Carroll and White (1973) first discovered that the age at which we learn words influences their processing speed, independent of other language-processing determinants. They found shorter latencies for picture naming when words had an earlier age of acquisition (AoA). Since then, AoA effects have been reported in various tasks and language modalities, including picture naming (e.g., Belke, Brysbaert, Meyer, & Ghyselinck, 2005), word naming (e.g., Gerhand & Barry, 1999b), masked priming (e.g., Brysbaert, Lange, & Van Wijnendaele, 2000), semantic categorization (e.g., Brysbaert, Van Wijnendaele, & De Deyne, 2000), and lexical decision (e.g., Gerhand & Barry, 1999a). For reviews, see Johnston & Barry (2006) or Juhasz (2005).

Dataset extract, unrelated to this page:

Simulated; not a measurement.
{"material": "amorphous SiO₂/largely crystalline HfO₂ with an oxide layer of 75% Mo and 25% In", "family": "dipole layers between amorphous silica and largely crystalline hafnia", "design": {"dopant": "Mo", "codopant": "In", "share": 25}, "added_cations_1e14_per_cm2": {"In": 1.81, "Mo": 5.44}, "method": "Learned potentials made this structure. NEP89 quenched the two films, and PET-MAD relaxed them, and then, with every mass set to 25 u, melted the middle of the stack at 5000 K, held it at 3200 K for 4.5 ps, cooled it to 1400 K in 9 ps and then to 100 K, and relaxed it. r²SCAN at 500 eV (PAW, Γ point, dipole correction) then relaxed it for up to 12 steps, towards 0.12 eV/Å. Atoms tagged 0 stayed where the potentials put them, and those tagged 2 moved as one body. The undoped stacks' and crystalline oxides' values were calculated beforehand in the DFT code, with the same PAW files. A threshold shift is the vacuum step of a blank, which is the same stack with a layer of HfO₂, less this stack's.", "check_against_measurements": "This method missed its check: for six elements, differences between mean shifts were 0.32 V off, where 0.25 was allowed and predicting no change gives 0.44. That supports a large change's direction, and not its size. The other quantities are unchecked. No measured shift was compared for In. No measured shift was compared for Mo.", "limits": "There is no silicon channel, gate metal or fixed charge, and the layer was put at the interface by hand. The potentials have no explicit long-range electrostatics. PET-MAD's energies favour large dipoles more than r²SCAN's do, so it probably exaggerates differences between layers. The slab's free faces can set its gap. The melt's height is fixed by an assumed volume for each oxide, which the added thickness mostly repeats.", "note": "This is one small glass. Its step scatters from glass to glass by 0.6 to 1.2 V, depending on the layer, so only the mean of many is a prediction. A state's shares are as the DFT code divides it among the atoms, and another division would give other shares.", "zero_of_the_shifts": "The blank only adds HfO₂ to HfO₂, which should shift nothing, yet its vacuum step lies 0.26 ± 0.05 V from that of the stack with no layer, for an unknown cause. So the zero of these shifts is unsure by about that much, and those from the blank were mostly more negative than the measured ones.", "threshold_shift_of_all_cells_V": {"mean": -0.289, "standard_error": 0.073, "cells": 125, "mean_from_the_stack_with_no_layer": -0.028}, "r2SCAN": {"vacuum_step_hafnia_less_silica_eV": -2.314, "slab_gap_eV": 2.557, "highest_filled_state_shares": {"Si": 0.0, "O": 0.94, "Hf": 0.02, "Mo": 0.01, "In": 0.02}, "lowest_empty_state_shares": {"Si": 0.0, "O": 0.39, "Hf": 0.05, "Mo": 0.56, "In": 0.0}, "threshold_shift_V": 0.713, "largest_force_left_eV_per_angstrom": 0.863, "dopants": {"In": {"effective_coordination_number": 5.14, "oxygen_bond_angstrom": 2.103, "share_of_its_oxygens_on_Si": 0.0, "share_of_its_oxygens_on_Hf": 0.55}, "Mo": {"effective_coordination_number": 4.23, "oxygen_bond_angstrom": 1.8, "share_of_its_oxygens_on_Si": 0.07, "share_of_its_oxygens_on_Hf": 0.61}}, "Si_O_Si_bridges": 47, "oxygens_on_one_Si": 2, "O_O_bonds": 0}, "structure_from_the_learned_potentials": {"cell_angstrom": [10.5, 10.5, 30.0], "elements": "Si Si Si Si O Si O O O O O O O O Si O Si O O O O Si Si O Si O Si Si O Si O Si O O Si O O Si Si O Si O O O Si O Si O O O O O O O O Si O O O Si O O O O O O Si O O O Si O O O O Hf Hf Hf O O Hf O Hf O Hf O O Hf O O Hf Hf O O Hf Hf O O Hf Hf O O O O Hf O O Hf O Hf O O Hf O O O O O O O Hf O O O O Hf Hf O O O O O Hf Hf O O O O O O O O Hf Hf O O Mo Mo O Mo O O O O Mo O O Mo O O O O O O O O O In In O O Mo O", "tags": "10110101010010101001100110010000001010010001110011011111001011010101111012222222211112211112212111111122111221212121221211121121221112221212222211111111111111111111111111111", "positions_angstrom": [[4.931, 10.215, 11.574], [0.029, 0.477, 6.035], [3.472, 2.242, 11.335], [1.258, 1.135, 9.638], [0.359, 4.674, 5.395], [9.192, 2.528, 10.775], [9.82, 3.483, 7.418], [8.6, 1.192, 11.494], [0.684, 6.24, 7.605], [6.569, 10.023, 11.696], [0.181, 1.954, 5.383], [3.672, 9.9, 7.687], [10.152, 7.488, 9.912], [10.15, 7.222, 5.406], [4.442, 4.041, 9.248], [7.643, 7.976, 5.484], [10.358, 6.124, 9.029], [6.54, 6.491, 7.282], [8.519, 3.264, 5.115], [4.708, 10.305, 9.969], [3.952, 8.922, 12.053], [5.299, 6.483, 8.294], [2.772, 0.63, 7.085], [1.116, 2.554, 15.98], [8.126, 10.148, 11.157], [7.267, 3.893, 7.337], [9.726, 9.904, 8.556], [2.199, 4.985, 10.787], [4.418, 3.445, 7.786], [9.18, 8.419, 5.911], [9.658, 9.838, 5.235], [4.358, 3.107, 6.216], [4.987, 6.878, 5.204], [2.139, 1.494, 8.313], [9.419, 4.957, 12.883], [1.559, 10.446, 6.243], [7.969, 5.27, 13.546], [0.732, 6.16, 5.975], [6.57, 6.749, 5.694], [5.212, 7.983, 8.885], [3.713, 6.039, 5.866], [9.44, 8.628, 7.53], [3.912, 6.239, 7.47], [4.612, 2.861, 10.337], [4.092, 9.138, 9.044], [2.738, 6.374, 11.493], [8.556, 4.02, 8.292], [9.779, 0.637, 7.479], [4.392, 1.159, 12.216], [10.376, 4.177, 13.983], [2.232, 6.563, 5.474], [0.116, 2.185, 10.069], [5.502, 5.271, 9.353], [9.082, 8.981, 11.832], [8.261, 3.084, 9.568], [10.205, 7.827, 11.529], [7.074, 5.351, 5.044], [8.817, 5.601, 8.615], [9.296, 3.783, 11.785], [9.993, 3.36, 5.806], [9.943, 6.414, 12.345], [2.345, 1.184, 10.825], [3.708, 4.437, 5.518], [0.581, 10.152, 9.433], [3.584, 1.677, 6.127], [0.687, 5.187, 10.135], [7.146, 3.866, 5.712], [2.995, 4.699, 9.434], [2.826, 8.421, 9.78], [8.424, 9.998, 9.544], [2.707, 8.034, 11.363], [5.812, 2.971, 5.482], [0.65, 2.871, 21.054], [0.685, 6.736, 24.903], [7.688, 6.735, 24.896], [4.188, 0.116, 23.426], [5.937, 2.781, 24.526], [7.688, 0.118, 23.427], [5.937, 4.252, 23.134], [9.44, 6.78, 22.941], [9.437, 2.78, 24.533], [1.082, 7.724, 18.01], [4.383, 5.34, 15.615], [7.77, 5.551, 21.25], [0.536, 9.559, 19.361], [5.939, 6.779, 22.94], [9.438, 4.252, 23.142], [6.091, 6.806, 20.838], [3.802, 9.326, 17.38], [4.14, 5.931, 21.274], [7.611, 9.508, 19.677], [7.688, 5.366, 23.423], [7.684, 3.928, 24.954], [0.695, 5.565, 21.277], [0.688, 5.368, 23.429], [7.818, 4.521, 19.227], [4.275, 2.994, 20.586], [0.727, 0.35, 21.212], [0.635, 4.253, 19.538], [2.345, 1.696, 20.844], [6.607, 3.031, 18.281], [1.2, 8.393, 11.888], [2.434, 1.532, 22.944], [2.436, 9.504, 23.142], [9.356, 1.789, 20.769], [4.171, 0.465, 21.256], [2.68, 4.442, 14.927], [0.686, 0.118, 23.429], [5.939, 1.529, 22.943], [4.244, 9.858, 19.317], [2.434, 6.783, 22.945], [1.131, 10.078, 17.432], [4.188, 5.367, 23.425], [2.919, 8.484, 19.904], [4.189, 6.733, 24.899], [9.663, 5.712, 19.302], [9.436, 9.503, 23.137], [4.188, 3.926, 24.952], [2.306, 3.028, 19.11], [5.938, 9.501, 23.136], [5.998, 1.719, 20.846], [6.785, 1.152, 16.185], [5.648, 5.007, 19.606], [0.687, 1.486, 24.904], [9.308, 8.391, 19.182], [9.384, 7.048, 20.815], [2.437, 2.78, 24.529], [9.354, 0.335, 19.387], [7.686, 9.177, 24.954], [0.684, 9.178, 24.954], [0.598, 8.137, 20.952], [6.893, 7.981, 13.966], [2.273, 6.964, 20.909], [2.436, 8.031, 24.53], [4.188, 9.175, 24.953], [0.688, 3.929, 24.956], [7.634, 0.412, 21.311], [7.688, 1.486, 24.903], [2.476, 5.548, 19.392], [4.187, 1.484, 24.898], [2.438, 4.253, 23.14], [9.437, 1.532, 22.947], [5.938, 8.029, 24.526], [9.436, 8.03, 24.527], [5.523, 3.614, 15.612], [6.909, 8.83, 17.805], [7.257, 7.168, 17.21], [3.937, 4.428, 19.381], [8.661, 7.595, 16.232], [2.368, 8.389, 16.759], [6.517, 6.84, 11.535], [1.976, 8.847, 15.193], [0.686, 4.56, 17.399], [0.613, 6.093, 15.499], [0.994, 4.33, 15.467], [7.56, 2.936, 20.794], [4.173, 1.552, 17.233], [6.582, 6.516, 13.193], [8.091, 5.335, 17.318], [3.192, 6.778, 16.465], [7.23, 6.686, 19.086], [2.451, 0.473, 19.29], [4.96, 5.848, 13.801], [6.025, 0.494, 19.27], [7.747, 8.18, 21.234], [5.832, 6.609, 16.324], [5.569, 8.562, 20.096], [2.075, 1.429, 17.376], [10.09, 6.434, 17.3], [9.447, 3.184, 19.207], [4.096, 4.332, 17.65], [5.77, 2.314, 16.846], [2.57, 3.633, 11.73]]}, "structure_after_r2SCAN": {"cell_angstrom": [10.5, 10.5, 30.0], "elements": "Si Si Si Si O Si O O O O O O O O Si O Si O O O O Si Si O Si O Si Si O Si O Si O O Si O O Si Si O Si O O O Si O Si O O O O O O O O Si O O O Si O O O O O O Si O O O Si O O O O Hf Hf Hf O O Hf O Hf O Hf O O Hf O O Hf Hf O O Hf Hf O O Hf Hf O O O O Hf O O Hf O Hf O O Hf O O O O O O O Hf O O O O Hf Hf O O O O O Hf Hf O O O O O O O O Hf Hf O O Mo Mo O Mo O O O O Mo O O Mo O O O O O O O O O In In O O Mo O", "tags": "10110101010010101001100110010000001010010001110011011111001011010101111012222222211112211112212111111122111221212121221211121121221112221212222211111111111111111111111111111", "positions_angstrom": [[4.913, 10.242, 11.564], [0.029, 0.477, 6.035], [3.458, 2.258, 11.332], [1.249, 1.152, 9.636], [0.359, 4.674, 5.395], [9.212, 2.569, 10.805], [9.82, 3.483, 7.418], [8.591, 1.233, 11.491], [0.684, 6.24, 7.605], [6.556, 10.066, 11.685], [0.181, 1.954, 5.383], [3.672, 9.9, 7.687], [10.163, 7.534, 9.867], [10.15, 7.222, 5.406], [4.43, 4.05, 9.241], [7.643, 7.976, 5.484], [10.353, 6.138, 9.02], [6.54, 6.491, 7.282], [8.519, 3.264, 5.115], [4.689, 10.317, 9.965], [3.926, 8.954, 12.048], [5.299, 6.483, 8.294], [2.772, 0.63, 7.085], [0.912, 3.429, 16.226], [8.112, 10.201, 11.133], [7.267, 3.893, 7.337], [9.726, 9.904, 8.556], [2.191, 4.999, 10.781], [4.418, 3.445, 7.786], [9.18, 8.419, 5.911], [9.658, 9.838, 5.235], [4.358, 3.107, 6.216], [4.987, 6.878, 5.204], [2.139, 1.494, 8.313], [9.348, 5.056, 12.866], [1.559, 10.446, 6.243], [7.841, 5.273, 13.464], [0.732, 6.16, 5.975], [6.57, 6.749, 5.694], [5.208, 7.984, 8.893], [3.713, 6.039, 5.866], [9.44, 8.628, 7.53], [3.912, 6.239, 7.47], [4.596, 2.87, 10.334], [4.09, 9.138, 9.04], [2.75, 6.385, 11.486], [8.556, 4.02, 8.292], [9.779, 0.637, 7.479], [4.378, 1.179, 12.22], [10.428, 4.593, 14.037], [2.232, 6.563, 5.474], [0.12, 2.216, 10.075], [5.488, 5.281, 9.371], [9.096, 9.058, 11.789], [8.275, 3.146, 9.615], [10.183, 7.885, 11.476], [7.074, 5.351, 5.044], [8.817, 5.601, 8.615], [9.361, 3.775, 11.879], [9.993, 3.36, 5.806], [9.806, 6.496, 12.264], [2.336, 1.202, 10.825], [3.708, 4.437, 5.518], [0.567, 10.17, 9.449], [3.584, 1.677, 6.127], [0.676, 5.218, 10.147], [7.146, 3.866, 5.712], [2.976, 4.695, 9.428], [2.816, 8.43, 9.771], [8.407, 10.039, 9.522], [2.699, 8.042, 11.349], [5.812, 2.971, 5.482], [0.387, 4.121, 21.175], [0.39, 7.976, 25.07], [7.394, 7.976, 25.063], [3.893, 1.357, 23.593], [5.643, 4.022, 24.693], [7.393, 1.359, 23.594], [5.643, 5.492, 23.301], [9.145, 8.021, 23.108], [9.142, 4.021, 24.7], [0.71, 8.598, 17.818], [4.191, 6.538, 15.76], [7.533, 6.789, 21.438], [0.273, 10.836, 19.706], [5.644, 8.02, 23.108], [9.144, 5.492, 23.309], [5.756, 7.996, 21.005], [3.314, 10.629, 17.518], [3.767, 7.059, 21.43], [7.435, 10.873, 19.81], [7.394, 6.607, 23.59], [7.389, 5.169, 25.121], [0.451, 6.817, 21.421], [0.393, 6.609, 23.596], [7.495, 5.736, 19.436], [4.055, 4.223, 20.856], [0.462, 1.616, 21.391], [0.35, 5.533, 19.66], [2.151, 3.032, 21.017], [6.324, 4.154, 18.558], [1.19, 8.382, 11.887], [2.14, 2.773, 23.111], [2.142, 10.745, 23.309], [9.078, 3.09, 20.966], [3.852, 1.644, 21.429], [2.48, 5.493, 15.223], [0.391, 1.359, 23.596], [5.645, 2.769, 23.11], [3.868, 11.044, 19.494], [2.139, 8.023, 23.112], [0.742, 11.099, 17.754], [3.893, 6.608, 23.592], [2.243, 9.89, 19.972], [3.895, 7.974, 25.066], [9.39, 6.985, 19.408], [9.142, 10.744, 23.304], [3.894, 5.167, 25.119], [2.168, 4.521, 19.501], [5.644, 10.741, 23.304], [5.696, 2.961, 21.013], [6.574, 2.35, 16.362], [5.423, 6.186, 19.919], [0.392, 2.727, 25.071], [9.074, 9.693, 19.408], [9.024, 8.291, 20.945], [2.143, 4.021, 24.696], [9.05, 1.671, 19.564], [7.391, 10.418, 25.121], [0.39, 10.419, 25.122], [0.23, 9.353, 21.254], [7.394, 8.067, 13.966], [1.938, 8.257, 21.073], [2.142, 9.272, 24.697], [3.894, 10.416, 25.12], [0.393, 5.169, 25.123], [7.362, 1.659, 21.495], [7.393, 2.726, 25.07], [2.219, 6.996, 19.48], [3.892, 2.725, 25.065], [2.143, 5.494, 23.307], [9.142, 2.772, 23.114], [5.643, 9.27, 24.693], [9.142, 9.27, 24.694], [5.456, 4.889, 15.862], [6.564, 10.046, 18.089], [6.939, 8.406, 17.429], [3.631, 5.776, 19.63], [8.36, 8.819, 16.505], [1.941, 9.477, 16.846], [6.547, 7.092, 11.603], [1.418, 10.043, 15.358], [0.462, 5.572, 17.532], [-0.05, 6.699, 15.402], [0.79, 5.123, 15.593], [7.275, 4.17, 21.016], [3.927, 2.87, 17.245], [6.654, 6.754, 13.252], [7.688, 6.489, 17.476], [2.943, 8.042, 16.359], [6.96, 7.884, 19.282], [2.256, 1.926, 19.393], [4.933, 6.712, 13.957], [5.677, 1.616, 19.5], [7.32, 9.455, 21.275], [5.538, 7.918, 16.472], [4.772, 9.474, 20.241], [2.004, 2.116, 17.301], [9.691, 7.305, 17.213], [9.148, 4.473, 19.415], [3.926, 5.742, 17.909], [5.576, 3.536, 17.027], [2.571, 3.653, 11.734]]}, "run_times": ["melt and quench of 2 cells with the learned potential PET-MAD, 64 runs (173 atoms): 3,303 to 6,552 s each on 4 vCPUs (AMD EPYC).", "r²SCAN relaxation, 128 runs (173 atoms): 122 to 1,024 s each on 16 vCPUs (AMD EPYC, Intel Xeon).", "HSE06 single point, 3 runs (173 atoms): 577 to 1,211 s each on 16 vCPUs (AMD EPYC, Intel Xeon)."]}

Age-of-acquisition hypotheses

Two hypotheses try to explain the mechanism behind the AoA effect. The semantic hypothesis claims that AoA effects do not primarily originate from learning lexical word forms, but from their semantic representations. AoA effects then reflect the speed by which these are accessed, as a function of the organization of the representational network (Brysbaert et al. 2000; Steyvers & Tenenbaum, 2005). When new concepts are learned, they are linked to the ones already in the network. Early-learned words will be more central and better connected in the network, making them more easily accessible. Evidence for this hypothesis comes from the observation that AoA effects become larger when semantic activation of stimuli is necessary; that is, they are larger in object-naming tasks than in lexical decision (Barry, Johnston, & Wood, 2006), and larger in lexical decision than in word naming (Cortese & Khanna, 2007). More direct evidence has come from semantic categorization tasks in which AoA effects were found (Brysbaert et al., 2000), and from a semantic Simon task (Ghyselinck, Custers, & Brysbaert, 2004). In this last paradigm, participants judged whether words were presented in upper- or lowercase by responding verbally with labels that could be semantically congruent or incongruent with the (irrelevant) meaning of the target (“living” or “nonliving”). The semantic congruency effect was stronger for early-acquired words, showing that the meaning of the early-learned words was activated faster. The authors conclude that semantics play an important role in the AoA effect.

The second hypothesis is the mapping or connectionist hypothesis. It originates from simulations with connectionist networks (Ellis & Lambon Ralph, 2000; Monaghan & Ellis, 2010): Items that were trained first always had an advantage over later-trained items because the early items were learned better. The researchers argued that the information that enters a network first benefits more from the plasticity of the network and alters its connections, or weights, to a greater extent. As new information keeps entering the network, the network loses plasticity, making weight changes smaller. Early items thus have a larger impact on the network’s final structure. In contrast to the semantic hypothesis, the mapping hypothesis does not situate AoA effects on a single processing level; AoA could play roles at the lexical, semantic, and/or phonological levels. Evidence for this hypothesis has come from tasks in which it was shown that learning completely new information (e.g., nonwords, complex patterns, etc.) in several stages resulted in an order-of-acquisition effect, analogous to the AoA effect (Joseph, Wonnacott, Forbes, & Nation, 2014; Stewart & Ellis, 2008).

AoA in eyetracking

AoA effects emerge across language modalities, and are therefore also of interest for visual word recognition research, which often uses lexical decision tasks (Brysbaertet al., 2000). Next to these studies with single word presentations, eyetracking has also been used to investigate AoA effects in a few, rare sentence-reading studies (Joseph et al., 2014; Juhasz & Rayner, 2003, 2006). This is highly relevant, given that most words are encountered in a sentence context. It is therefore important to generalize findings from experimental, isolated-word recognition to natural language processing.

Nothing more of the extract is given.